Commissioners also approved grants of up to $25,750 for the Nail-Swain Water Authority to repair waterline leaks and other failed equipment; and up to $7,210 to Alicia to replace a sewer lift pump station.

Whole Foods fined $3.5M over waste

Whole Foods will pay more than $3.5 million in penalties to the U.S. Environmental Protection Agency as a part of a settlement over improperly handling hazardous waste, according to an EPA news release.

The compliance issue at hand involved 29 Whole Foods stores in EPA's Region 6, which covers Arkansas, Louisiana, Texas, New Mexico and Oklahoma. Two of the stores are in Arkansas -- one in Little Rock and the other in Fayetteville. The Arkansas stores are responsible for $101,970 of the fines assessed across the region.

Texas stores also will fund a special environmental project promoting hazardous-waste laws and compliance to Texas retailers.
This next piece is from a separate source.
tightly.", "With r²SCAN, VASP also relaxed the states that are stable or nearly so in a larger supercell, of 192 atoms whose images lie 13.1 Å apart, and corrected them likewise. That changed their energies by +0.04 eV at +4, +0.41 eV at +3, +0.15 eV at +2, +0.03 eV at +1, +0.06 eV at 0, +0.01 eV at −1 and +0.06 eV at −2. DD-RSH-CAM wasn't run in that cell, and its energies at those charges are given the same changes. A still larger cell might move a level by up to as much again, either way. Any other charge takes the change of the nearest one that was repeated, or of that one's earlier structure where the larger cell chose another.", "As the Fermi level rises through the gap, the defect's charge goes from +4 to +3, then +2, then +1, then 0, then −1, then −2. (+4/+3) lies 6.45 eV above the valence-band top and 7.75 eV below the conduction-band bottom. (+3/+2) lies 6.73 eV above the valence-band top and 7.47 eV below the conduction-band bottom. (+2/+1) lies 8.28 eV above the valence-band top and 5.92 eV below the conduction-band bottom. (+1/0) lies 8.49 eV above the valence-band top and 5.72 eV below the conduction-band bottom. (0/−1) lies 9.99 eV above the valence-band top and 4.22 eV below the conduction-band bottom. (−1/−2) lies 11.52 eV above the valence-band top and 2.68 eV below the conduction-band bottom.", "Counting from the valence-band top, the study from r²SCAN's energies, in HSE06's gap of 9.5 eV, has (+4/+3) at 2.59 eV; (+3/+2) at 3.51 eV; (+2/+1) at 4.64 eV; (+1/0) at 4.99 eV; (0/−1) at 6.68 eV; (−1/−2) at 7.85 eV. That puts (+4/+3) 6.88 eV, (+3/+2) 5.96 eV, (+2/+1) 4.83 eV, (+1/0) 4.48 eV, (0/−1) 2.78 eV and (−1/−2) 1.62 eV below HSE06's conduction-band bottom.", "At a charge of −2, it has 4 Mg at 2.31 to 2.52 Å, where F had 3 Mg at 1.99 Å, and lies 1.0 Å off the site. At a charge of −1, with one unpaired electron and 72% of the atoms' spin on one P, it has 3 Mg at 2.27 to 2.32 Å, where F had 3 Mg at 1.99 Å. At a charge of 0, with two unpaired electrons and 74% of the atoms' spin on one P, it has 3 Mg at 2.31 to 2.43 Å, where F had 3 Mg at 1.99 Å. At a charge of +1, with one unpaired electron and 73% of the atoms' spin on one P, it has 1 F at 1.70 Å, where F had 3 Mg at 1.99 Å (of which 3 Mg are now 2.45 to 2.94 Å away), and lies 0.9 Å off the site, and one Mg atom has moved 1.3 Å away from the defect's site. At a charge of +2, it has 2 F at 1.65 Å, where F had 3 Mg at 1.99 Å (of which 3 Mg are now 2.46 to 3.19 Å away), and lies 1.4 Å off the site, and one Mg atom has moved 1.4 Å away from the defect's site.", "The defect's own relaxation in DD-RSH-CAM gained 0.31 eV at +4, 0.18 eV at +3, 0.15 eV at +2, 0.12 eV at +1, 0.03 eV at 0, 0.07 eV at −1 and 0.10 eV at −2.", "At a charge of +3 the defect can capture an electron from the conduction-band bottom, which frees 7.47 eV. The atoms then move, by 5.0 amu^½ Å in mass-weighted distance, and give 2.08 eV to phonons, so the emission peaks at 5.39 eV. Of that relaxation, 0.44 eV is the correction for the cell's size, mostly for the ions' polarisation beyond it. The motion and its forces are only those within the cell. By the forces that set off that motion, the phonons' mean energy is 60 meV, and so the Huang–Rhys factor is 35. That makes the band 0.83 eV wide at half its height in the cold, and 0.92 eV at 300 K. The two states' parabolas cross 3.5 eV up, which is the classical barrier to capture without light. Any error in DD-RSH-CAM's gap passes into these energies. Stiff modes rule the phonons' mean energy, so the Huang–Rhys factor is a lower bound. This hybrid's light, as it's calculated here, wasn't checked against measurement.", "The charge +1 is stable by only 0.11 eV, which is within this method's error, so it may not be stable at all. In our tests on seven alkali halides, DD-RSH-CAM's gap was within 0.45 eV of the measured one in five, and 0.8 and 1.3 eV too wide in the two fluorides. So this gap may be too wide, and levels may lie nearer one edge or both than is given."]}, "run_times": ["HSE06 single point, with a search for lower states, in our DFT code, 2 runs (78 atoms): 127 to 225 s each on 8 vCPUs (AMD EPYC).", "HSE06 relaxation, with a search for lower states, in our DFT code, 10 runs (78 atoms): 119 to 1,242 s each on 8 vCPUs (AMD EPYC, Intel Xeon).", "HSE06 band edges of the host in our DFT code (6 atoms): 5 s on 16 vCPUs (AMD EPYC).", "DD-RSH-CAM single point, with a search for lower states, in our DFT code, 2 runs (78 atoms): 246 to 546 s each on 8 vCPUs (AMD EPYC).", "DD-RSH-CAM relaxation, with a search for lower states, in our DFT code, 10 runs (78 atoms): 270 to 7,744 s each on 8 vCPUs (AMD EPYC, Intel Xeon).", "DD-RSH-CAM band edges of the host in our DFT code (6 atoms): 10 s on 16 vCPUs (AMD EPYC).", "HSE06 single point of a reference in our DFT code, 2 runs (2 to 4 atoms): 5 to 20 s each on 8 vCPUs (AMD EPYC).", "r²SCAN single point, with a search for lower states, in our DFT code, 8 runs (78 atoms): 30 to 205 s each on 8 vCPUs (AMD EPYC, Intel Xeon).", "r²SCAN single point of a reference in our DFT code, 2 runs (2 to 4 atoms): 5 to 7 s each on 8 vCPUs (AMD EPYC, Intel Xeon).", "G₀W₀ of the host in our DFT code (6 atoms): 6 s on 16 vCPUs (AMD EPYC).", "G₀W₀ of a doped supercell in our DFT code, 3 runs (78 atoms): 56 to 75 s each on 16 vCPUs (AMD EPYC, Intel Xeon)."]}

The EPA investigated Whole Foods for a year after receiving information about the company from the New Mexico Environment Department in August 2014. The EPA found that in the 29 stores, Whole Foods did not properly distinguish hazardous waste per federal law and improperly handled spent lamps. The lamps are a type of hazardous waste.

In November, Whole Foods provided information to the EPA that showed the company had customer returns and expired products that are considered "solid waste" and "hazardous waste" by law and did not adequately identify them as such within the solid-waste streams generated by the stores. According to the the settlement, the stores must rectify the problem within 180 days and pay the fines within 30 days.

Meetings set on wastewater rules

The Arkansas Department of Environmental Quality will hold two public hearings -- one this month and one next month -- on proposed changes to the state's regulations concerning wastewater discharges.

The changes are proposed to formally align state regulations with a state law passed in 2015 that eased some requirements for rural wastewater treatment plants applying for permits from the department.

Act 575, which already is being followed by department regulators, repeals the financial-assurance requirements of wastewater-treatment plants. Previously, plant operators had to prove they had tens of thousands of dollars available for operations or repairs. Now, they pay up to $1,000 annually into a state trust fund capped at $2.1 million for all wastewater operators. The law was sponsored by Rep. Andy Davis, R-Little Rock, who sells and operates wastewater plants as the owner of New Water Systems.

Davis has said the law doesn't change anything except to repeal cumbersome requirements. But opponents of some proposed privately owned wastewater-treatment plants in central Arkansas are concerned the law will hamper improvements to any plant in violation of environmental regulations.

Department Director Becky Keogh said last month that wastewater infrastructure is a challenge in Arkansas and that about 50 percent of the nonmunicipal wastewater plants -- the kind operated by Davis' company -- have had compliance concerns with the department. Those compliance concerns include reporting violations, in addition to discharge violations.

She added that the trust fund, which had a $36,745 balance in July, is growing at a "slow rate."

The department will hold a public hearing at 2 p.m. Friday at its headquarters in North Little Rock and at 6 p.m. Tuesday at the Jones Center for Families in Springdale. People have until 4:30 p.m. Oct. 19 to submit comments to the department on the regulation change.

After the comment period, the change must be approved by Gov. Asa Hutchinson and legislative committees before heading back to the Arkansas Pollution Control and Ecology Commission for final adoption.